### WHAT IS NEEDED:
Decide whether each statement agrees with the text below on the coupon collector problem, answering yes or no and quoting the exact words that settle it.
1. The two chains cannot meet until all of the positions have been chosen.
2. One box is enough to collect the first coupon.
3. In the cereal promotion, some coupon colors are more likely to turn up in a box than others.

### SELECTED EXTRACT:
If all of the positions $1,\ldots,N$ have been chosen by time $n$ , then $x_n = y_n$ .

The two chains might meet before all of the positions have been chosen, but they are guaranteed to meet after.

Set $\tau_{\rm pick}$ to be the time at which all positions $1,\ldots,N$ have been selected at least once. Then our observation is equivalent to saying that the meeting time $\tau_{\rho^{(0)}}$ is smaller than $\tau_{\rm pick}$ ,

$\tau_{\rho^{(0)}} \le \tau_{\rm pick}.$

Thus, to bound the mixing time, it is sufficient to compute the expected value of $\tau_{\rm pick}$ .

Collecting Coupons

Computing the expected value of $\tau_{\rm pick}$ is actually an example of a very famous problem in probability theory known as the coupon collector problem. The classic version goes like this:

A cereal company is running a promotion where each box of cereal contains a coupon, which is equally likely to be any of one of $N$ different colors. A coupon of each color can be traded in for a toy. What is the expected number of boxes we need to open in order to qualify for the toy?

The coupon collector is exactly the same as our problem, with the $N$ different colors of coupons playing the same role as the $N$ different positions in our bit strings. Going forward, let’s use the language of coupons and boxes to describe this problem, as its more colorful.

When tackling a hard question like computing $\expect[\tau_{\rm pick}]$ , it can be helpful to break into easier pieces. Let’s start with the simplest possible question: How many picks do we need to collect the first coupon? Just one. We always get a coupon in our first box.

### DATA LISTING:
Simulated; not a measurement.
{"formula": "CsHgPuS3", "space_group": "Cmcm", "property": "Bader charges", "method": {"name": "r²SCAN+rVV10, with Bader's analysis of the density", "program": "our DFT code", "known_error": "In our tests on over 100 crystals, our DFT code's and VASP's mean charges of an element differed by 0.01 e in the median, and by about 0.3 e at most, in perchlorates, where our DFT code's match a calculation with all the electrons."}, "notes": ["A Bader charge is not an oxidation state: in a salt it's usually smaller, and in an alloy it also counts how the atoms share the space.", "Our own script averages the atoms' charges, and gives any maximum of the density on a bond between two like atoms of a non-metal or metalloid to those atoms.", "The values leave out spin–orbit coupling.", "The remaining notes are on the crystal's structure and ground state.", "A partly filled 5f shell has several states in r²SCAN, and a calculation can end in one that is up to 0.1 eV per atom above the lowest, with another gap and another ranking of the magnetic orders.", "r²SCAN puts the filled 5f levels of plutonium too high and the empty ones too low, so the real gap may be much wider than r²SCAN's.", "r²SCAN+rVV10 can choose the wrong magnetic order, or give one to a crystal that really has none."], "caution": "The crystal's structure or ground state is in some doubt; see the notes after the results.", "values": {"mean_charges_e": {"Cs": 0.83, "Hg": 0.39, "Pu": 1.81, "S": -1.01}, "mean_basin_volumes_Å3": {"Cs": 37.1, "Hg": 22.7, "Pu": 20.4, "S": 31.1}}, "structure": {"cell": {"a": 4.195, "b": 15.277, "c": 10.82}, "sites": [["Cs", "4c", 0, 0.2627, 0.25], ["Hg", "4c", 0, 0.5524, 0.25], ["Pu", "4a", 0, 0, 0], ["S", "4c", 0, 0.9441, 0.25], ["S", "8f", 0, 0.3795, 0.5432]], "relaxed_in": "r²SCAN+rVV10", "starting_structure": "a calculated one from the Alexandria database"}, "ground_state": {"method": "r²SCAN+rVV10", "program": "our DFT code", "energy_above_hull_meV_per_atom": 0, "magnetic_order": "ferromagnetic", "kind_of_order_is_decided_in_this_method": false}, "notes_on_the_results": {"notes": ["The remaining notes are on the crystal's structure and ground state.", "The ground state's moments on plutonium are the spins alone, without the orbital moments that spin–orbit coupling brings. The real moments on plutonium, and their order, may be quite different, or they may vanish.", "The magnetic order is undecided, since the lowest states are too close to rank with confidence."]}, "run_times": {"this_property": ["Our DFT code, r²SCAN+rVV10 single point with Bader charges (12 atoms, 120 k-points, spin-polarised): 55 s on 16 vCPUs (Intel Xeon)."]}}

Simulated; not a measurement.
{"formula": "Rb2IrAgH6", "space_group": "P-3m1", "property": "effective masses", "method": {"name": "r²SCAN without spin–orbit coupling or phonons, as the bare bands' conductivity masses, averaged over each edge's carriers at 300 K", "program": "The DFT code and BoltzTraP2 26.3.1"}, "notes": ["A carrier's mass is the harmonic mean over directions.", "The distance to the next band is the least at one k-point, among the states within 0.1 eV of the edge.", "Spin–orbit coupling on its heavy atoms can change the masses markedly.", "Spin–orbit coupling splits a degenerate valence top, and can make the holes' density-of-states mass lighter.", "Values are capped at 50 mₑ. A heavier mass is only rough, and the interpolation's noise can make it far too light.", "The remaining notes are on the crystal's structure and ground state.", "The gap in r²SCAN is typically 20 to 30% too narrow, by our tests.", "With spin–orbit coupling a gap in r²SCAN is usually too narrow, so it needn't be nearer the real one than the gap without."], "caution": "Some of these results are doubtful; see the notes after them.", "structure": {"cell": {"a": 5.96, "c": 5.358}, "sites": [["Rb", "2d", "1/3", "2/3", 0.2339], ["Ir", "1a", 0, 0, 0], ["Ag", "1b", 0, 0, 0.5], ["H", "6i", 0.1361, 0.8639, 0.8279]], "relaxed_in": "r²SCAN", "starting_structure": "a calculated one from the Alexandria database"}, "values": {"electron_mass_mₑ": 0.85, "electron_masses_by_direction_mₑ": {"in the ab plane": 1.1, "along c": 0.62}, "electron_density_of_states_mass_mₑ": 1.9, "effective_density_of_conduction_states_at_300_K_per_cm3": 6.6e+19, "conduction_bottom_at": "L", "distance_to_the_next_conduction_band_eV": 0.57, "hole_mass_mₑ": 12, "hole_masses_by_direction_mₑ": {"in the ab plane": "over 50", "along c": 4.6}, "hole_density_of_states_mass_mₑ": 29, "effective_density_of_valence_states_at_300_K_per_cm3": 3.8e+21, "valence_top_at": "Γ", "distance_to_the_next_valence_band_eV": 0.0}, "ground_state": {"method": "r²SCAN", "program": "dft", "energy_above_hull_meV_per_atom": 14, "magnetic_order": "none"}, "notes_on_the_results": {"notes": ["Holes, whose edge lies at Γ: 68 mₑ in the ab plane and 4.56 along c, with a harmonic mean of 12.1. Their density-of-states mass, with all bands and valleys, is 28.5 mₑ. Two bands meet at the edge, to within 5 meV.", "HSE06 puts the valence top at L, so the holes' masses may differ from these."], "on_the_method": {"known_error": "We have no test on bands as narrow as its holes', whose masses depend strongly on the functional, and whose real carriers often hop as small polarons."}}, "run_times": {"this_property": ["r²SCAN single point with band energies (10 atoms, 80 k-points, bands at 51 k-points): 10 s on 4 vCPUs (AMD EPYC).", "r²SCAN single point with band energies, 4 runs (10 atoms, 80 k-points): from 6 s (bands at 243 k-points) to 9 s (bands at 320 k-points) on 16 vCPUs (AMD EPYC), summing to 29 s.", "BoltzTraP2, band interpolation and Boltzmann transport (10 atoms, 6 bands, 412 irreducible k-points): 6 s on 4 vCPUs (Intel Xeon).", "Together these used 8.8 vCPU-minutes."]}}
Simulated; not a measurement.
{"formula": "Zr3PbO", "space_group": "Cmcm", "property": "plasma frequency and Fermi velocity", "method": {"name": "r²SCAN", "program": "The DFT code and BoltzTraP2 26.3.1", "known_error": "In our tests on 28 metals, its plasma frequencies missed the measured ones by 13% in the median and were mostly too high, most of all in the magnets Fe and FeSn, at 1.7 and 2.6 times the measured."}, "notes": ["BoltzTraP2 interpolated the bands from 201 irreducible k-points. The sums over the Fermi surface are at 300 K, without spin–orbit coupling. The plasma frequency is Drude's, unscreened. All electrons are taken to have one mean free path λ, which isn't calculated. Correlations that make electrons heavier are left out."], "values": {"plasma_frequency_eV": 3.0, "rms_fermi_velocity_1e5_m_per_s": 2.99, "resistivity_times_mean_free_path_1e-16_ohm_m2": 17.8, "lowest_plasma_frequency_eV": 2.25, "highest_plasma_frequency_eV": 3.46, "resistivity_times_mean_free_path_along_best_axis_1e-16_ohm_m2": 14.3, "resistivity_times_mean_free_path_along_worst_axis_1e-16_ohm_m2": 27.7}, "structure": {"cell": {"a": 3.583, "b": 11.523, "c": 9.04}, "sites": [["Zr", "4c", 0, 0.0422, 0.25], ["Zr", "8f", 0, 0.3748, 0.0385], ["Pb", "4c", 0, 0.7514, 0.25], ["O", "4a", 0, 0, 0]], "relaxed_in": "r²SCAN", "starting_structure": "a calculated one from the Open Quantum Materials Database"}, "ground_state": {"method": "r²SCAN", "program": "dft", "energy_above_hull_meV_per_atom": 120, "magnetic_order": "none"}, "notes_on_the_results": {"notes": ["The plasma frequency is 3.46 eV along c, 3.17 along a and 2.25 along b, with a root mean square of 3.00. On their own k-mesh, these sums have 0.72 states per eV and atom at the Fermi level.", "The resistivity times λ is 14.3 × 10⁻¹⁶ Ω m² along c, 15.9 along a and 27.7 along b, with a harmonic mean of 17.8."]}, "run_times": {"this_property": ["r²SCAN single point with band energies, 3 runs (10 atoms, 288 k-points): from 7 s (bands at 88 k-points) to 14 s (bands at 320 k-points) on 16 vCPUs (AMD EPYC), summing to 34 s.", "BoltzTraP2, band interpolation and Boltzmann transport, 2 runs (10 atoms, 9 bands): 4 s (201 irreducible k-points) and 5 s (88 irreducible k-points) on 4 vCPUs (AMD EPYC).", "Together these used 9.7 vCPU-minutes."]}}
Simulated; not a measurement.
{"formula": "MnTiO3", "space_group": "R-3", "property": "the gap in a hybrid made for molecules, with unscreened exchange at long range", "method": {"name": "a long-range corrected hybrid, starting from the crystal as relaxed in r²SCAN+U (U = 1.7 eV on Mn and 1.4 eV on Ti)", "program": "dft", "settings": {"hybrid": "LC-wPBE"}, "run_in": "LC-ωPBE", "as_run": ["The DFT code calculated the crystal as relaxed in r²SCAN+U, with no atom moved and in its magnetic order, in LC-ωPBE, which has no exact exchange at short range and 100% at long range, on PBE."], "in_general": "CAM-B3LYP (Yanai et al., 2004) and LC-ωPBE (Vydrov and Scuseria, 2006) lack a crystal's screening. Spin–orbit coupling and zero-point motion are left out. Allowing for those, in our tests CAM-B3LYP's gaps were 1 to 3 eV too wide in semiconductors and main-group oxides, and LC-ωPBE's 4 to 5, reaching 5 and 7 with partly filled d shells. CAM-B3LYP was within about 1 eV in alkali halides and alkaline-earth fluorides. The DFT code gives the levels and the moments. Our own scripts find the band edges, taking levels between the k-mesh's points from a like hybrid of shorter range."}, "notes": ["The DFT code calculated the crystal as relaxed in r²SCAN+U, with no atom moved and in its magnetic order, in LC-ωPBE, which has no exact exchange at short range and 100% at long range, on PBE."], "structure": {"cell": {"a": 5.143, "c": 14.29}, "sites": [["Mn", "6c", 0, 0, 0.1408], ["Ti", "6c", 0, 0, 0.3525], ["O", "18f", 0.015, 0.3775, 0.9227]], "relaxed_in": "r²SCAN+U (U = 1.7 eV on Mn and 1.4 eV on Ti)", "starting_structure": "a measured one from the Crystallography Open Database"}, "values": {"band_gap_by_LC-ωPBE_in_eV": 8.89}, "notes_on_the_results": {"notes": ["Band gap (LC-ωPBE): 8.89 eV, indirect, from a point near k = (0.43, −0.03, 0.73) to a point near k = (0.09, 0.39, 0.54). The least direct gap is 8.95 eV, at a point near k = (0.08, 0.4, 0.08). r²SCAN+U's own gap is 2.64 eV, and its least direct gap is 2.69 eV. Here k is in the reciprocal axes of the conventional cell.", "Moments in LC-ωPBE: Mn 4.18 (4.15 before) μB, with a net moment of 0.00 μB per formula unit."]}, "run_times": {"this_calculation": ["LC-ωPBE single point (10 atoms, 4×4×4 k-mesh, spin-polarised): 71 s on 16 vCPUs (AMD EPYC).", "The DFT code, double-range-separated hybrid single point with band energies (10 atoms, 4×4×4 k-mesh, bands at 3 k-points, spin-polarised): 89 s on 16 vCPUs (AMD EPYC).", "Together these used 43 vCPU-minutes."]}}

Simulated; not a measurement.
{"formula": "V(OH)Cl", "space_group": "R3m", "property": "electric field gradients and quadrupole couplings", "method": {"name": "r²SCAN+U+rVV10 (U = 1 eV on V)", "program": "dft", "known_error": "In our tests on 74 crystals, none a known magnet or with a U, 83 quadrupole couplings lay typically 10% from the measured ones, but small ones can be far off, and in four salts with nearly degenerate d orbitals Fe's Mössbauer splittings were mostly 1.6 to 3 times too large."}, "notes": ["The gradients are for atoms at rest. Vzz is the tensor's principal value of largest size. A coupling is the size of eQVzz/h, for the isotope's tabulated quadrupole moment Q (Stone, IAEA, INDC(NDS)-0833, 2021).", "The gradients are those of the magnetic state, whose order, uneven filling of the orbitals or slight distortion can give a site a gradient or an asymmetry that the structure's symmetry forbids. Where it makes a site's atoms differ, the largest is given. An NQR line leaves out the hyperfine field of that order, which would split it.", "Our tests had no ²H. Where water or a CH₃, NH₃ or NH₄ group turns, a measured coupling is an average, and can be far smaller.", "The remaining notes are on the crystal's structure and ground state.", "In our tests on oxides, the gap in r²SCAN with a U missed measured ones by 0.5 eV on average, and was about as often too wide as too narrow.", "r²SCAN+U+rVV10 can choose the wrong magnetic order, or give one to a crystal that really has none."], "caution": "The crystal's structure or ground state is in some doubt; see the notes after the results.", "values": {"sites": {"V": {"Vzz_1e21_V_per_m2": 0.63, "asymmetry": 0.44, "isotope": "51V", "quadrupole_coupling_size_MHz": 0.791, "highest_NQR_line_MHz": 0.166}, "O": {"Vzz_1e21_V_per_m2": 10.7, "asymmetry": 0.02, "isotope": "17O", "quadrupole_coupling_size_MHz": 6.62, "highest_NQR_line_MHz": 1.99}, "H": {"Vzz_1e21_V_per_m2": 4.27, "asymmetry": 0.0, "isotope": "2H", "quadrupole_coupling_size_MHz": 0.295, "highest_NQR_line_MHz": 0.221}, "Cl": {"Vzz_1e21_V_per_m2": 2.82, "asymmetry": 0.14, "Vzz_axis": "along c", "isotope": "35Cl", "quadrupole_coupling_size_MHz": 5.57, "highest_NQR_line_MHz": 2.79}}}, "structure": {"cell": {"a": 3.378, "c": 15.843}, "sites": [["V", "3a", 0, 0, 0], ["O", "3a", 0, 0, 0.2751], ["H", "3a", 0, 0, 0.2141], ["Cl", "3a", 0, 0, 0.765]], "relaxed_in": "r²SCAN+U+rVV10 (U = 1 eV on V)", "starting_structure": "a calculated one from the Alexandria database"}, "ground_state": {"method": "r²SCAN+U+rVV10", "program": "dft", "energy_above_hull_meV_per_atom": 42, "magnetic_order": "antiferromagnetic"}, "notes_on_the_results": {"notes": ["Among the atoms of Cl, Vzz lies along 2 different directions.", "By Löwdin's projections, Cl's p orbital along the axis of Vzz holds 1.83 electrons, and the two across it 1.86 each on average. These counts move charge from anions to cations, so they compare only between sites with like neighbours, and to about 0.03 electron. In our tests an imbalance of under 0.2 electron followed the gradient poorly.", "The remaining notes are on the crystal's structure and ground state.", "A non-collinear magnetic order, of which none was calculated, is likely to be lower.", "In its magnetic order, a distortion strains the crystal by up to 0.5% and shifts atoms by up to 0.04 Å, which is averaged out in the structure that is given."]}, "run_times": {"this_property": ["r²SCAN+U+rVV10 single point with electric field gradients (16 atoms, 216 k-points, spin-polarised): 14 s on 16 vCPUs (AMD EPYC).", "r²SCAN+U+rVV10 single point (16 atoms, 216 k-points, spin-polarised): 38 s on 16 vCPUs (Intel Xeon).", "Together these used 14 vCPU-minutes."]}}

### RESPONSE:
1. No: "The two chains might meet before all of the positions have been chosen"
2. Yes: "We always get a coupon in our first box."
3. No: "equally likely to be any of one of $N$ different colors"